Well, he’s a Stranger no more. After weeks of lurking mysteriously around town in his motorcycle jacket, August Booth’s (Eion Bailey) story is finally told.
The episode’s fairytale flashback centers on Geppetto (Tony Amendola) and his formerly wooden son, Pinocchio (Jakob Davies). Geppetto fears that the coming of the Evil Queen’s curse will change Pinocchio back into wood (or worse!). In a world without magic, he wonders, what would happen to a wooden boy?
Geppetto, of course, is tasked with the job of carving the enchanted wardrobe to save Snow White’s baby. To save his own child, though, he uses half the available magic of the tree to send Pinocchio through first.
Pinocchio promises his father that he will take care of baby Emma, because his transit now bars Snow from going through with her child.
Sadly, though, Pinocchio is but a boy and doesn’t know how to take care of a baby. He leaves her and heads out into the world. And August, the now-adult Pinocchio, has never gotten over his failure to keep his promise to his beloved father.
Meanwhile in Storybrooke, August desperately tries to make Emma believe in the fairytale reality by taking her to the enchanted tree. But she digs in her heels in and refuses to believe, feeling too burdened by the responsibility to be the Savior.
August reconnects with his unaware father instead, and Emma (Jennifer Morrison) decides to take Henry and run.
Eion Bailey is a nice addition to the cast. After a long buildup, August Booth doesn’t disappoint. His attempts to sway Emma and his hesitant reunion with his father were gorgeous. And who couldn’t feel for the boy who had no idea how to take care of an infant alone in a strange world? As well-meaning as Geppetto was, this was always a bad plan.
In a style reminiscent of ABC’s earlier fantasy epic, “Lost,” this episode also brought us back to the beginning of the season in a nicely circular manner, filling in some gaps to earlier stories.
WHAT DIDN’T WORK
Regina’s attempt to seduce David was just uncomfortable and out of the blue. Fortunately, it didn’t work, and the audience does not have to suffer that storyline.

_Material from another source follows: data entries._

Calculated properties

Al3PtRu2 in P4/mmm, tetragonal by PET-OMat-S (machine-learned potential) => shear modulus (Hill average) 93.04 GPa, Young's modulus (Hill average) 240.2 GPa, elastic constant C11 285.7 GPa, elastic constant C12 161.5 GPa, elastic constant C13 124.7 GPa, elastic constant C33 332.2 GPa
Li2RbPSe2S2 in Fmm2 by GGA-PBEsol => shear modulus (Hill average) 12.94 GPa, Young's modulus (Hill average) 33.50 GPa, highest zone-centre vibration of the computed cell 533.9 cm⁻¹, energy of mixing from Li2RbPS4 and Li2RbPSe4 in the I-42m structure 3.916 meV/atom, Poisson's ratio (Hill average) 0.295, longitudinal speed of sound in a polycrystal 3.770 km/s
La3ScS4 in Cmmm by PET-OMAD-S (machine-learned potential) => shear modulus (Hill average) 30.01 GPa, Young's modulus (Hill average) 81.92 GPa, Poisson's ratio (Hill average) 0.365, longitudinal speed of sound in a polycrystal 5.108 km/s, transverse speed of sound in a polycrystal 2.357 km/s, elastic Debye temperature 279.4 K
KLiCdS2 in P3m1 by PET-MAD-S 1.6 (machine-learned potential) => shear modulus (Hill average) 20.56 GPa, Young's modulus (Hill average) 52.01 GPa, elastic constant C11 66.00 GPa, elastic constant C12 25.46 GPa, elastic constant C13 22.18 GPa, elastic constant C33 60.66 GPa
SnPbSSe in P2_1/m, monoclinic by PET-OMAD-S (machine-learned potential) => shear modulus (Hill average) 24.24 GPa, Young's modulus (Hill average) 62.91 GPa, Poisson's ratio (Hill average) 0.297, longitudinal speed of sound in a polycrystal 3.472 km/s, transverse speed of sound in a polycrystal 1.864 km/s, elastic Debye temperature 209.2 K
PtNaRbH2 in R3m, rhombohedral by GGA-PBEsol => shear modulus (Hill average) 4.62 GPa, Young's modulus (Hill average) 12.37 GPa, elastic constant C11 24.04 GPa, elastic constant C12 13.99 GPa, elastic constant C13 7.42 GPa
Zn4BeS4Te in R3m, rhombohedral by PET-MAD-S 1.6 (machine-learned potential) => shear modulus (Hill average) 33.75 GPa, Young's modulus (Hill average) 87.31 GPa, elastic constant C11 114.1 GPa, elastic constant C12 50.79 GPa, elastic constant C13 40.60 GPa, elastic constant C33 143.8 GPa
K2NbSbO6 in Fm-3m by PET-OMAD-S (machine-learned potential) => shear modulus (Hill average) 110.7 GPa, Young's modulus (Hill average) 271.7 GPa, elastic constant C11 364.3 GPa, elastic constant C12 67.13 GPa, elastic constant C44 90.75 GPa, Poisson's ratio (Hill average) 0.228
InTlH2S2 in P-1, triclinic by MACE-MPA-0+D3(BJ) (machine-learned potential) (remark: doubtful: it relaxed to a cell whose proportions differ from the given one's by over 8%) => shear modulus (Hill average) 5.88 GPa, Young's modulus (Hill average) 15.55 GPa, highest zone-centre vibration of the computed cell 4162 cm⁻¹, Poisson's ratio (Hill average) 0.323
Ga2Ni5Fe in I4/mmm, tetragonal by PET-OMat-S (machine-learned potential) => shear modulus (Hill average) 66.93 GPa, Young's modulus (Hill average) 175.7 GPa, highest zone-centre vibration of the computed cell 289.9 cm⁻¹, Poisson's ratio (Hill average) 0.312, longitudinal speed of sound in a polycrystal 5.296 km/s, transverse speed of sound in a polycrystal 2.766 km/s
ZnAu3 in P-6m2, hexagonal by MACE-MPA-0 (machine-learned potential) => shear modulus (Hill average) 20.78 GPa, Young's modulus (Hill average) 58.86 GPa, elastic constant C11 128.2 GPa, elastic constant C12 102.9 GPa, elastic constant C13 106.2 GPa, elastic constant C33 187.9 GPa
Sn3HgPb2S6 in C2/m, monoclinic by SevenNet-l3i5 (machine-learned potential) => shear modulus (Hill average) 11.52 GPa, Young's modulus (Hill average) 29.24 GPa, Poisson's ratio (Hill average) 0.269, longitudinal speed of sound in a polycrystal 2.469 km/s, transverse speed of sound in a polycrystal 1.389 km/s, elastic Debye temperature 153.4 K
RhMgKCl6 in P312, trigonal by GGA-PBEsol => shear modulus (Hill average) 9.41 GPa, Young's modulus (Hill average) 24.42 GPa, elastic constant C11 44.64 GPa, elastic constant C12 17.83 GPa, elastic constant C13 12.50 GPa
GaBa2SbO6 in Fm-3m, cubic by GGA-PBEsol => shear modulus (Hill average) 89.34 GPa, Young's modulus (Hill average) 224.3 GPa, elastic constant C11 234.3 GPa, elastic constant C12 112.2 GPa, elastic constant C44 115.3 GPa
CaAl2As2 in R-3m by GGA-PBEsol => shear modulus (Hill average) 39.48 GPa, Young's modulus (Hill average) 97.65 GPa, elastic constant C11 125.0 GPa, elastic constant C12 30.05 GPa, elastic constant C13 34.72 GPa, elastic constant C33 108.2 GPa
Al2SSe2 in Imm2, orthorhombic by PET-OMat-S (machine-learned potential) => shear modulus (Hill average) 16.97 GPa, Young's modulus (Hill average) 41.18 GPa, Poisson's ratio (Hill average) 0.213, longitudinal speed of sound in a polycrystal 3.805 km/s, transverse speed of sound in a polycrystal 2.298 km/s, elastic Debye temperature 258.0 K
ordered In0.8Ga0.2Sb in Imm2, orthorhombic by PET-OMAD-S+D3(BJ) (machine-learned potential) => shear modulus (Hill average) 21.14 GPa, Young's modulus (Hill average) 55.26 GPa, Poisson's ratio (Hill average) 0.307, Vickers hardness (empirical estimate) 3.192 GPa, longitudinal speed of sound in a polycrystal 3.591 km/s, transverse speed of sound in a polycrystal 1.895 km/s
GaV4Si in P4/mmm, tetragonal by SevenNet-l3i5 (machine-learned potential) => shear modulus (Hill average) 42.39 GPa, Young's modulus (Hill average) 114.8 GPa, elastic constant C11 170.7 GPa, elastic constant C12 129.6 GPa, elastic constant C13 100.2 GPa, elastic constant C33 183.8 GPa
Ba2AsI in R-3m by SG4 => shear modulus (Hill average) 14.15 GPa, Young's modulus (Hill average) 35.92 GPa, elastic constant C11 47.99 GPa, elastic constant C12 15.30 GPa, elastic constant C13 17.96 GPa
CuMoHf2 in Fm-3m, cubic by PET-OMAD-S (machine-learned potential) => shear modulus (Hill average) 55.59 GPa, Young's modulus (Hill average) 148.2 GPa, elastic constant C11 198.2 GPa, elastic constant C12 122.8 GPa, elastic constant C44 72.12 GPa, Poisson's ratio (Hill average) 0.333
CaGeF6 in Fm-3m by GGA-PBEsol => shear modulus (Hill average) 26.06 GPa, Young's modulus (Hill average) 68.70 GPa, elastic constant C11 162.7 GPa, elastic constant C12 13.15 GPa, elastic constant C44 10.45 GPa
PdSO4 in C2/c by GGA-PBEsol => shear modulus (Hill average) 12.06 GPa, Young's modulus (Hill average) 31.48 GPa, Poisson's ratio (Hill average) 0.304, longitudinal speed of sound in a polycrystal 3.318 km/s, transverse speed of sound in a polycrystal 1.759 km/s
Ca2Ag3Sn in R-3m by SevenNet-l3i5 (machine-learned potential) => shear modulus (Hill average) 16.61 GPa, Young's modulus (Hill average) 44.73 GPa, elastic constant C11 84.99 GPa, elastic constant C12 40.20 GPa, elastic constant C13 36.22 GPa, elastic constant C33 54.59 GPa
Pt8TaHf3 in Immm, orthorhombic by MACE-MPA-0 (machine-learned potential) => shear modulus (Hill average) 57.49 GPa, Young's modulus (Hill average) 156.5 GPa, highest zone-centre vibration of the computed cell 146.9 cm⁻¹, Poisson's ratio (Hill average) 0.361, longitudinal speed of sound in a polycrystal 3.803 km/s, transverse speed of sound in a polycrystal 1.773 km/s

August Booth looks nothing like young Pinocchio. The series has done very well with matching characters in both worlds and multiple timelines, so it’s odd that they completely blew this one.
GIVING CREDIT WHERE CREDIT IS DUE
“The Stranger” was written by Andrew Chambliss and Ian Goldberg. It was directed by Gwyneth Horder-Payton.
“Once Upon a Time” airs Sundays at 8 p.m. ET on ABC.